Starting in Tk 8.6.5, the following code snippet produces an invalid PNG file:

########
# create image (large dimensions seem to trigger the bug)
set width 2000
set height 5000
set img [image create photo -width $width -height $height]

# create row of random RGB pixels (a high number of different colors seems to be requirement for the bug)
set row {}
for {set x 0} {$x < $width} {incr x} {
    set c [format "#%02X%02X%02X" [expr int(rand() * 256)] [expr int(rand() * 256)] [expr int(rand() * 256)]]
    lappend row $c
}
set row [list $row]

# fill image with 'row'
for {set y 0} {$y < $height} {incr y} {
    $img put $row -to 0 $y $width [expr {$y + 1}]
}

# write png
set fname /tmp/invalid.png
$img write -format png $fname

exit
########
Loading /tmp/invalid.png with a libpng-based app (e.g. pngtopnm), results in several error messages, such as
...
libpng warning: Ignoring bad adaptive filter type
libpng warning: Ignoring bad adaptive filter type
pnmtopng:  fatal libpng error: Extra compressed data
pngtopnm: setjmp returns error condition

User Comments: dkf added on 2016-10-30 05:27:03:

The big lesson about the zlib stuff has been that it was a complicated API and should have had more cooking before going in. The disconnect between how we do APIs in Tcl/Tk and how the zlib library works is rather large, and the difference between what was delivered in original contributed source code and what was needed to satisfy the TIP was even larger.
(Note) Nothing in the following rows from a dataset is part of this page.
{"formula": "Ca₂LaYbAg₂", "sg": "Cmcm", "xc": "ML-HSE06 hybrid DFT", "estimated bandgap energy [eV]": 0.00}
{"formula": "Sr2YPaSb4", "sg": "I4/m", "xc": "ML-r2SCAN+rVV10", "hole effective mass [m₀]": 0.54}
{"formula": "1L HfSe₂ on an In(101) electrode", "xc": "ML-r2SCAN+rVV10", "unrelaxed interfacial cleavage energy [J m-2]": 0.48}
{"formula": "BaCa₂O₃", "sg": "I4/mmm", "xc": "ML-r2SCAN and HSE06", "total (electronic + ionic) dielectric constant": 25.9}
{"formula": "LaYTiO5", "sg": "P21/c", "xc": "ML-r2SCAN meta-GGA", "conduction-band effective mass [m₀]": 2.66}
{"formula": "Ba₂Rh", "sg": "Fm3̄m", "xc": "ML-r2SCAN+rVV10", "formation enthalpy [eV per atom]": -0.08}
{"formula": "Dy₂Mn₈SiC₈N₂", "sg": "Imm2", "xc": "ML-r2SCAN meta-GGA", "bulk modulus K [GPa]": 165}
{"formula": "TbRu₂P₂", "sg": "I4/mmm", "case": "(001) slab", "xc": "ML-r2SCAN meta-GGA", "vacuum work function [eV]": 2.51}
{"formula": "amorphous (SnO₂)₀.₄₁₇(ZnO)₀.₃₉₃(In₂O₃)₀.₁₉", "xc": "ML-r2SCAN meta-GGA", "remark": "a learned potential made the glass", "static dielectric constant": 15.2}
{"formula": "film of crystalline Re₃Ti on ZrO₂", "xc": "ML-r2SCAN meta-GGA", "remark": "a learned potential made the glass; this method failed a lab check", "effective metal work function [eV]": 4.01}
{"formula": "Sc₀.₉Be₀.₁O₁.₄₅ in contact with GaN", "xc": "ML-r2SCAN with hybrid band edges", "remark": "a learned potential made the glass; this method failed a lab check", "electron injection barrier [eV]": 1.77}
{"formula": "La₃Sn₇/AlN(0001) contact", "xc": "ML-r2SCAN with HSE06 band edges", "remark": "this method failed a lab check", "barrier height Φ_Bn [eV]": 2.31}
{"formula": "LaRhSeO₆", "sg": "P3̄1c", "xc": "ML-HSE06 hybrid DFT", "clamped-ion dielectric permittivity ε(∞)": 4.36}
{"formula": "Sr₂Ag₂IrO₆", "sg": "C2/m", "xc": "ML-r2SCAN, quasi-harmonic to first order", "mean linear thermal expansion coefficient at 300 K from r2SCAN [ppm/K]": 7.4}
{"formula": "Sc5Zn2Te", "sg": "I4/mcm", "xc": "ML-r2SCAN meta-GGA", "estimated bandgap energy [eV]": 0.00}
{"formula": "aluminium", "sg": "I4/mmm", "case": "dilute Ge solute", "xc": "ML-r2SCAN meta-GGA", "solution enthalpy referenced to the pure solute element [eV]": 0.63}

Estimates from a network trained on simulations for possibly hypothetical materials (not first-principles results).

In2Ba3N4 (space group C2/m, no. 12) / ML-r2SCAN+rVV10 / fraction of incident sunlight absorbed by an opaque specimen: 73.7 %
Cu12GaSi3 (space group P4/mmm) / ML-DFT (r2SCAN) / fraction of incident sunlight absorbed by an opaque specimen: 22.9 %
PtSr2As2 (space group C2/m, no. 12) / ML-r2SCAN+rVV10 / fraction of incident sunlight absorbed by an opaque specimen: 61.1 %
Pt6Ga17Mn8 (space group C2/m, no. 12) / ML-DFT (r2SCAN) / fraction of incident sunlight absorbed by an opaque specimen: 40.9 %
Sc8Sb3Se5 (space group I-43m) / ML-DFT (r2SCAN) / fraction of incident sunlight absorbed by an opaque specimen: 58.4 %
InAg2MgLa (space group I-4m2, no. 119) / ML-DFT (r2SCAN) / fraction of incident sunlight absorbed by an opaque specimen: 34.8 %
GaIrMg2 (space group R-3m, no. 166) / ML-DFT (r2SCAN) / fraction of incident sunlight absorbed by an opaque specimen: 41.4 %
ZnPd4Ca2Ge3 (space group P-4m2, no. 115) / ML-DFT (r2SCAN) / fraction of incident sunlight absorbed by an opaque specimen: 31.0 %
Sc6SrTe5 (space group C2/m) / ML-r2SCAN+rVV10 / fraction of incident sunlight absorbed by an opaque specimen: 55.5 %
RhRu3Pd2Sc6 (space group Pnma, no. 62) / ML-DFT (r2SCAN) / fraction of incident sunlight absorbed by an opaque specimen: 41.4 %
Rh3Zr2As4 (space group Cmce, no. 64) / ML-DFT (r2SCAN) / fraction of incident sunlight absorbed by an opaque specimen: 45.2 %
Ti2In3CuLa3 (space group P-62m, no. 189) / ML-DFT (r2SCAN) / fraction of incident sunlight absorbed by an opaque specimen: 41.2 %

{"compound": "amorphous C44Al37N19 at 2.327 g/cm³", "method": "ML-r²SCAN+rVV10", "remark": "a learned potential made the glass", "elastic modulus [GPa]": 196}
{"compound": "amorphous Hf0.39Al0.27Si0.2Y0.14OxNy (N/(N+O) = 0.37)", "method": "ML-r²SCAN+rVV10", "remark": "a learned potential made the glass", "elastic modulus [GPa]": 148}
{"compound": "amorphous Zr0.59Si0.3Al0.11O1.945", "method": "ML-r²SCAN+rVV10", "remark": "a learned potential made the glass", "elastic modulus [GPa]": 111}
{"compound": "amorphous Ge17Se15Te68", "method": "ML-r²SCAN+rVV10", "remark": "a learned potential made the glass", "elastic modulus [GPa]": 18.3}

A fitted model's guesses for real and hypothetical materials (not simulated directly).

| Formula | Symmetry | Theory | Plasmonic quality factor −ε1/ε2 at 633 nm |
|---|---|---|---|
| YMgIrZn | F-43m | ML-r²SCAN | 0.36 |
# Surrogate-model predictions for materials that may not exist

We ran ML-r²SCAN on the neutral Ni vacancy (V$_{\mathrm{Ni}}$) in S$_{7}$NiSi$_{16}$ in Fm-3m (Ni-rich regime) and found that its formation energy is 2.94 eV.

Estimates, from a fitted model

# ML-estimated bulk modulus [gigapascals]; ML-estimated hardness [GPa]; ML-estimated Young modulus [gigapascals]; ML-estimated atomic volume [Å³/atom]
HMgO2: 63 4.82 121 8.6
Ba0.94Ca0.06In2Se4: 29.2 1.65 41.3 31
Al9EuLa2: 67 3.58 108 22
Li2Fe2S3O12: 54 4.06 82 11.6
Fe5HoO11Ru2: 177 9.6 170 10.9
LiPO2: 36.3 3.36 52 12.3
EuO3Sm: 143 8.1 171 14.7
LaPt0.1B1.9: 117 11.8 199 15.0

Formula & Space group & System & Theory & Remark & Result \\
\hline
Li8SiBiSbO10 & P21 & - & ML-r2SCAN+rVV10 & - & electron effective mass m* 1.3 m_e \\
BaPb2O2Br2 & C2/m & - & ML-r2SCAN+rVV10 & - & formation enthalpy -1.8 eV/atom \\
La2Zr2O7 & Fd-3m & - & ML-r2SCAN, quasi-harmonic to first order & - & r²SCAN orientation-averaged coefficient of linear thermal expansion at 300 K 10 ×10⁻⁶ K⁻¹ \\
titanite-type CaAlTaO5 & - & substitutional Pd impurity at the Al site, at the chemical potential limit most favorable to the defect & ML-r2SCAN with HSE06 band edges & further charges may be stable & defect formation energy at mid-gap 1.7 eV \\
lead monosulfide (PbS) & Cmcm & interstitial H & an ML model of the study of a defect (r2SCAN+rVV10, against HSE06's band edges) & further charges may be stable & ΔH_f of the defect at E_F = E_VBM + E_g/2 in its most favorable growth limit 1.2 eV \\
ZnCdSe (50% Zn)/MgSSe (56.25% Se) heterostructure, coherently strained to (001)-oriented GaAs & - & - & ML-HSE06 + SOC & this method failed a lab check & barrier height for holes going from the first layer to the second layer 1.1 eV \\
CdGa4Se5 & R3m & - & ML-DFT-HSE06 & - & predicted band-gap energy 1.5 eV \\
Zr9Sc3Sb4Ru2 & P-62m & - & ML-DFT-PBEsol & - & formation enthalpy -0.6 eV/atom \\
Ca4CrV3O12 & R-3 & - & ML-DFT-HSE06 & - & predicted band-gap energy 1.5 eV \\
CrNi2W13 & Amm2 & - & ML-DFT-r2SCAN & - & predicted band-gap energy 0.0 eV \\
film of CoB(110) (Pnma) on BN(100) (F-43m) & - & - & ML-r2SCAN+rVV10 & this method failed a lab check & ideal work of separation 3.5 J/m² \\
amorphous SiO2/HfO2 with a mixed-oxide dipole layer (75% Al, 25% Na) & - & - & ML-DFT-r2SCAN & a learned potential made the glass; this method failed a lab check; the HfO2 is largely crystalline & shift in threshold voltage -0.46 V \\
Estimates, from a fitted model

Columns: ML-estimated linear thermal expansion coefficient [10⁻⁶ K⁻¹]; ML-estimated bulk modulus [gigapascals]; ML-estimated room-temperature thermal conductivity [W/(m K)]; ML-estimated Debye temperature [kelvin]
Cr3N2, 10.3 267 14.0 680
CaV3.8Fe0.2Cu3O12, 9.8 222 3.06 630
NaNd(SiO3)2 (No. 15), 10.6 94 2.19 490
PrIn2Rh2C, 10.3 127 12.4 250
Rh0.9V0.1O2, 7.5 245 10.3 480
Sr2PrNbO6, 8.9 130 1.71 410
TiZr0.97Cu0.03F6.5, 1.5 53 2.77 370
Eu2P8C3Se9, 14.8 21.9 1.58 180
ordered In1.5Al0.5O3, 8.0 191 8.9 490
MgBaGe2As4, 9.2 48.7 2.67 250
Pt0.9Pd0.1, 9.1 280 62 240
S0.87Se0.13, 30.6 9.8 1.71 170
TlCuF3 (Pm-3m), 18.6 50 1.53 240
BaP4OsPt2O15, 9.6 58 3.71 320
HoRh2B2N, 7.4 226 16.9 360
KBiHf2O6, 6.7 138 2.00 400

I'm also concerned that we've still potentially got surprises lurking in the zlib code, but I think we've got them ironed out of the channel transform and the streaming command; it's the “one-shot” code that still worries me (though it hasn't failed yet) as it is full of magical rules of thumb for sizes of buffers. Though the failures if they come will be in data that simply fails to decompress and returns an error, so I'm not too worried there.
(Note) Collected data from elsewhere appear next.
- Co2TiB6 in P6/mmm: ML-r2SCAN R at λ = 633 nm 53.6 %
- AlGa3Mg2 in P-4m2: ML-r2SCAN R at λ = 633 nm 69.1 %
- Hf6CoCu in I4/mmm: ML-r2SCAN R at λ = 633 nm 57.2 %
- CaCrRu2C in P4/mmm: ML-r2SCAN R at λ = 633 nm 53.0 %
- GaW2B in R-3m: ML-r2SCAN R at λ = 633 nm 50.2 %
- Mn3PtCa3Ge2 in P-62m: ML-r2SCAN R at λ = 633 nm 50.5 %
- BaSc2OsGe in P4/nmm: ML-r2SCAN R at λ = 633 nm 44.9 %
- Sn2Rh4Al3 in C2/m: ML-r2SCAN R at λ = 633 nm 50.1 %
- CoAlNi4 in Pmc2_1: ML-r2SCAN R at λ = 633 nm 65.5 %
- Pd6SrSi4 in P-3m1: ML-r2SCAN R at λ = 633 nm 54.5 %
- WTaZr2 in Imma: ML-r2SCAN R at λ = 633 nm 54.2 %
- CuIn2S4 in Fd-3m: ML-r2SCAN R at λ = 633 nm 9.7 %
- Ti6Sb2Zn in P-62m: ML-r2SCAN R at λ = 633 nm 52.3 %
- Zr3HTe in Cmcm: ML-r2SCAN R at λ = 633 nm 52.5 %
- Hf2VPtN in P4/mmm: ML-r2SCAN R at λ = 633 nm 48.9 %
- AlNi5 in Cmmm: ML-r2SCAN R at λ = 633 nm 66.8 %
- LaFeTeAl in F-43m: ML-r2SCAN R at λ = 633 nm 44.1 %
- La2MgZn3Ag4 in P-4m2: ML-r2SCAN R at λ = 633 nm 68.1 %
- Rh5Y2B2Sb in P4/mbm: ML-r2SCAN R at λ = 633 nm 49.2 %
- Sc2VC3 in C2/m: ML-r2SCAN R at λ = 633 nm 46.5 %
- Ca2Sr4Ge2C in P4/mmm: ML-r2SCAN R at λ = 633 nm 39.9 %
- In2Rh4Ca3 in C2/m: ML-r2SCAN R at λ = 633 nm 54.3 %
- Mg6InSiNiSnGe2 in F-43m: ML-r2SCAN R at λ = 633 nm 52.4 %
- WRh2Cr2TiTa4 in Cmmm: ML-r2SCAN R at λ = 633 nm 61.0 %
- AuSn2Ga12Zn6Sc5Ba4 in P-4m2: ML-r2SCAN R at λ = 633 nm 57.7 %
- Rh9Ni9Mg4Y2 in P4/mmm: ML-r2SCAN R at λ = 633 nm 64.3 %
- Co5B2 in Pm-3m: ML-r2SCAN R at λ = 633 nm 59.9 %
- Pt3Te in I-4: ML-r2SCAN R at λ = 633 nm 58.8 %
- WSi12P6 in R-3: ML-r2SCAN R at λ = 633 nm 39.6 %
- Zr3Ga3NiIr6Rh5 in C2/c: ML-r2SCAN R at λ = 633 nm 57.7 %
- Ga4AuPd in Fddd: ML-r2SCAN R at λ = 633 nm 63.8 %
- Pt2AsTe in P-6m2: ML-r2SCAN R at λ = 633 nm 70.6 %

1. KSr4In2Co3O12 (P1), (001) surface: ML-RPBE adsorption energy of H by RPBE -1.1 eV
2. Al2V9Mo2Rh5 (No. 129): ML-r2SCAN bulk modulus 215 GPa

Mn2FeCo in P4/mmm, No. 123 by ML-r²SCAN, quasi-harmonic to first order => direction-averaged linear expansion coefficient αL(300 K) computed with the r2SCAN functional 12.1 ×10⁻⁶ K⁻¹
CsN3O4 in P21/c, No. 14 by ML-r2SCAN => electron effective mass m* 22.4 m_0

# Estimates from a network trained on simulations for possibly hypothetical materials (not first-principles results)

[ML-r²SCAN with HSE06's shift] aluminum tantalum zirconium oxide glass (Ta/(Al+Ta+Zr) = 0.26, Zr/(Al+Ta+Zr) = 0.23) (remark: a learned potential made the glass; this method failed a lab check): estimated Tauc gap = 5.01 eV
[ML-HSE06] Ba3Nb2S12SrTi2 (No. 2): estimated band gap = 0.28 eV
[ML-r2SCAN] C3CdTi4 (No. 194): formation energy = -0.81 eV per atom
[ML-r²SCAN with HSE06's shift] amorphous In68Ni16W16 oxide (remark: a learned potential made the glass; this method failed a lab check): estimated Tauc gap = 3.17 eV
[ML-r²SCAN+rVV10] AcBrCu3O8Se2 (No. 5): hole mass = 3.7 m_e
[ML-HSE06] CsNaTe (No. 129), fluorine dopant on a tellurium site (remark: further charges may be stable): transition level above valence band (+1/0) = 2.24 eV
[ML-r2SCAN] amorphous Zr68La22Si10 oxide (remark: a learned potential made the glass): static dielectric constant = 22.0
[ML-r²SCAN+U] FePt2TaO8 (Immm): electron effective mass = 1.08 electron masses
[ML-HSE06] CsNaAsPN4 (C2/c), interstitial N (remark: further charges may be stable): transition level above valence band (0/-1) = 2.27 eV
[ML-r²SCAN and r²SCAN+rVV10] Cl5CsK2Pb (No. 71): electronic permittivity = 2.83
[ML-r²SCAN+rVV10 with HSE06 band edges] palmierite-type Ba3V2O8(0001) with an anti-ThCr2Si2-type La2BiO2(101) overlayer (remark: this method failed a lab check): electron barrier = 0.84 eV
[ML-r²SCAN+U and HSE06] LuO2ScTe (No. 160): static dielectric constant = 19.3
[ML-HSE06 + spin-orbit coupling] interface of In0.5Ga0.5As0.5P0.5 with Al0.875Ga0.125As0.625Sb0.375, coherently strained to (001)-oriented In0.3125Ga0.6875As (remark: this method failed a lab check): electron barrier from the first layer into the second = 0.50 eV
[ML-r2SCAN] La3Mn2Te7 (No. 139), (102) surface plane: surface energy = 0.43 J/m²
[ML-r2SCAN] AgS20TiZr11 (No. 74): plasma frequency = 1.62 eV
[ML-r²SCAN with HSE06 band edges] Zr2Si in contact with BeTe(001) (remark: this method failed a lab check): electron barrier = 1.59 eV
Estimates from a network trained on simulations for materials that may not exist (not simulated directly).

We ran ML-DFT-r2SCAN on Cd$_{4}$Al$_{6}$O$_{12}$Se (No. 217) (at T = 300 K) and found that its specific-heat-weighted anharmonic phonon linewidth in percent of frequency is 1.21.

We ran ML-r²SCAN+U on Sr$_{2}$Ni$_{2}$TiO$_{8}$ (001) (No. 12) and found that its position of filled surface states above the valence band edge is 0.259 eV.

crystal & symmetry & functional & result \\
\hline
Ba4P2O & I4mm & ML-r²SCAN+rVV10 shifted to the HSE06 gap & refractive index at 589 nm for light polarized along c 3.14 \\
Li2Co4As3P3O20 & P42/m & ML-r²SCAN+U & maximum atomic magnetic moment μ$_{max}$ 2.66 Bohr magnetons \\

ML estimates for possibly hypothetical materials.

ML-r²SCAN predicts that largely disordered Ru3Hf on amorphous HfO2 with 4.5 O/nm² between them (remark: a learned potential made the glass; this method failed a lab check) has an effective gate work function φ_m,eff of 4.42 eV.
ML-r²SCAN gives AlCr on amorphous ZrO2 (remark: a learned potential made the glass; this method failed a lab check) an effective gate work function φ_m,eff of 3.65 eV.
ML-r²SCAN gives Hf3Lu on amorphous ZrO2 (remark: a learned potential made the glass; this method failed a lab check) an effective gate work function φ_m,eff of 3.63 eV.
ML-r²SCAN gives a Ti3Au gate electrode on Al2O3 (remark: a learned potential made the glass; this method failed a lab check) an effective gate work function φ_m,eff of 3.84 eV.
ML-r²SCAN predicts that Cu3Ga on amorphous HfO2 with 2 O/nm² between them (remark: a learned potential made the glass; this method failed a lab check) has an effective gate work function φ_m,eff of 4.58 eV.
ML-r²SCAN predicts that crystalline NbAlN2 on amorphous HfO2 with 7 O/nm² between them (remark: a learned potential made the glass; this method failed a lab check) has an effective gate work function φ_m,eff of 4.60 eV.
ML-r²SCAN gives an IrLu gate electrode on HfO2, interfacial oxygen 4.5 nm⁻² (remark: a learned potential made the glass; this method failed a lab check) an effective gate work function φ_m,eff of 3.86 eV.
ML-r²SCAN predicts that a Tl3Ti gate electrode on HfO2, interfacial oxygen 2 nm⁻² (remark: a learned potential made the glass; this method failed a lab check) has an effective gate work function φ_m,eff of 3.87 eV.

dkf added on 2016-10-30 05:15:55:

I can confirm that fixing the bug in Tcl fixes this issue, generating images that — when viewed using my system image viewer — contain pixels that go all the way to the bottom of the screen as opposed to having the trademark of a block of data just being omitted part way through.


dkf added on 2016-10-29 20:49:13:

See Tcl issue b26e38a3e4.


dgp added on 2016-10-27 15:01:18:
I'm very glad you've been able to narrow
down the cause, and I'm very glad I stopped
trying when I did.

It's troubling to me that zlib channel
compression has had so much trouble.
Any lessons we can learn and apply?

dkf added on 2016-10-24 09:52:44:

Tracked it down. This is a bug in Tcl that Tk just happened to expose. It was not handling the case where a buffer was full in the streaming compression code correctly. No idea why the adding in the alpha values was stopping the bug from being hit; I guess it was just making things compressible enough that the buffer problem wasn't hit? It's pretty difficult to hunt these things.
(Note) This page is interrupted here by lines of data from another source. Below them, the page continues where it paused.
* BaTcO3 (space group P-1): ML-r2SCAN+rVV10 E_f -2.37 eV per atom
* Na4ZrZn2SnO8 (space group I-4m2, #119), neutral O-site vacancy (V_O), μ_O at the O-rich limit: ML-r2SCAN defect formation energy 4.13 eV
* Ga2ReSr (space group P1, #1), (100) surface: ML-r2SCAN+rVV10 vacuum work function 3.25 eV
* Mg2TlAlO4 (space group R3, #146), temperature: 300: ML-r2SCAN isotropic average of the lattice thermal conductivity tensor at 300 K without isotopic disorder (phonon Boltzmann equation, r2SCAN meta-GGA) 2.68 W/mK
* SrIn (space group Fdd2), neutral In vacancy, In-rich: ML-r2SCAN defect formation energy 1.65 eV
* Ca2RuF8 (space group C2/m, #12): ML-r2SCAN+rVV10 estimated bandgap 0.99 eV
* Li6Pd5As (space group P2/m, #10), (10-1) surface: an ML model of the study of adsorption in HSE06+D4 (starting from r2SCAN's structures) E_ads(H) from HSE06+D4 -0.76 eV
* CsPrSe2 (space group P21, #4), (100) surface: ML-r2SCAN+rVV10 (remark: 4f levels left out) IP 3.94 eV
* Mg4Pd5In6 (space group R3m, #160): ML-r2SCAN E_f -0.53 eV per atom
* cubic ZrOS, Sc at the Zr position (Sc_Zr): ML-HSE06 (remark: further charges may be stable) (+1/0) charge transition level above the VBM 0.34 eV
* Ca3In2Si3O12 (space group Ia-3d), P on O's site, in the growth that favours it most: ML-r2SCAN with HSE06 band edges (remark: further charges may be stable) defect formation energy E^f for a mid-gap Fermi level 4.58 eV
* BaMg2P2 (space group P-3m1, #164), neutral Mg-site vacancy (V_Mg), μ_Mg at the Mg-rich limit: ML-r2SCAN+rVV10 defect formation energy 4.27 eV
Neural-network predictions for known or invented materials (not calculations):

With an ML model of a calculation of effective masses (r²SCAN on HSE06's structure, without spin-orbit coupling), we obtain for Be3Ga4Ge3B2N12 (Pc) a ⟨mh*⟩ of 1.4 m₀. With ML-r²SCAN+rVV10, we obtain for AlNbO₃ (R3̄, No. 148) an estimated energy band gap of 0.6 eV. Calculations on Ce₄Mg₇Ge₆ (C2/m, No. 12) with ML-r2SCAN yield a shear modulus of 46 GPa. Calculations on In0.8125Ga0.1875P/GaAs0.0625Sb0.9375 on InAs(110) with ML-HSE06 with spin–orbit coupling (remark: this method failed a lab check) yield a conduction-band edge of GaAs₀.₀₆₂₅Sb₀.₉₃₇₅ above that of In₀.₈₁₂₅Ga₀.₁₈₇₅P of 0.6 eV. Calculations on amorphous Al₂O₃ with a largely disordered NiZr metal gate, with 4.5 interfacial O atoms per nm² with ML-r2SCAN (remark: a learned potential made the glass; this method failed a lab check) yield a metal gate effective work function of 3.7 eV. Calculations on ZnTe(110) (F4̄3m)/Al₂O₃(011̄2) (R3̄c), lattice match 3 with ML-r²SCAN+rVV10 with HSE06 band edges yield a valence-band edge of ZnTe above that of Al₂O₃ of 3.4 eV. Calculations on Cr₂Ir₃ (C2/m, No. 12) with ML-r²SCAN, quasi-harmonic to first order yield a r2SCAN-calculated average linear thermal expansivity at T = 300 K of 8 ppm/K. With ML-r²SCAN with HSE06 band edges, we obtain for a film of Pt₂Si on 4H-SiC(0001̄) (remark: this method failed a lab check) an n-type SBH of 1.2 eV.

dkf added on 2016-10-22 14:18:18:

I've reproduced the problem. The bug appears to be a failure to write out a buffer of data part way through (in my case, the discontinuity happens at (1877, 2561), i.e., after 5121877 pixels or 15368192 bytes into the IDAT's uncompressed content; not sure about compressed, and there's an obvious absence of data from the end of the image). This now smells like a problem with handling of compression, either in how Tk calls the Tcl API or in how the Tcl streaming compression system is working internally.

It probably wasn't happening before because it was hitting the buffer handling slightly differently.


dkf added on 2016-10-21 14:23:22:

I'm guessing that the wrong number of bytes are being written in the loop in WriteIDAT() but I don't know why.


dgp added on 2016-10-18 16:01:19:
Any suggestions how to begin debugging this?

The PNG writer code is not written in a way
similar to how I think, and I fear breaking
it further with more random tinkering, and
precious few tests to contain us.

Any way to gain confidence whether the errors
are even in the PNG writer, or whether they're
manifestations of more troubles with zlib-encoded
channels?

fpigorsch added on 2016-10-18 07:02:21:
Can you suggest any workarounds to avoid the bug, except going back to Tk 8.6.4?
e.g. 
- removing/adding transparency, since the buggy changes address the alpha-channel (in our application, the image contents are under our control)
- reverting all changes to tkImgPNG.c, tkImgPhoto.c (we are deploying statically linked binaries, so modification of Tk is a viable option)?

Regards
Florian

dgp added on 2016-10-17 17:18:54:
Breakage appears to start with

http://core.tcl.tk/tk/info/d2fc5a3c29c75351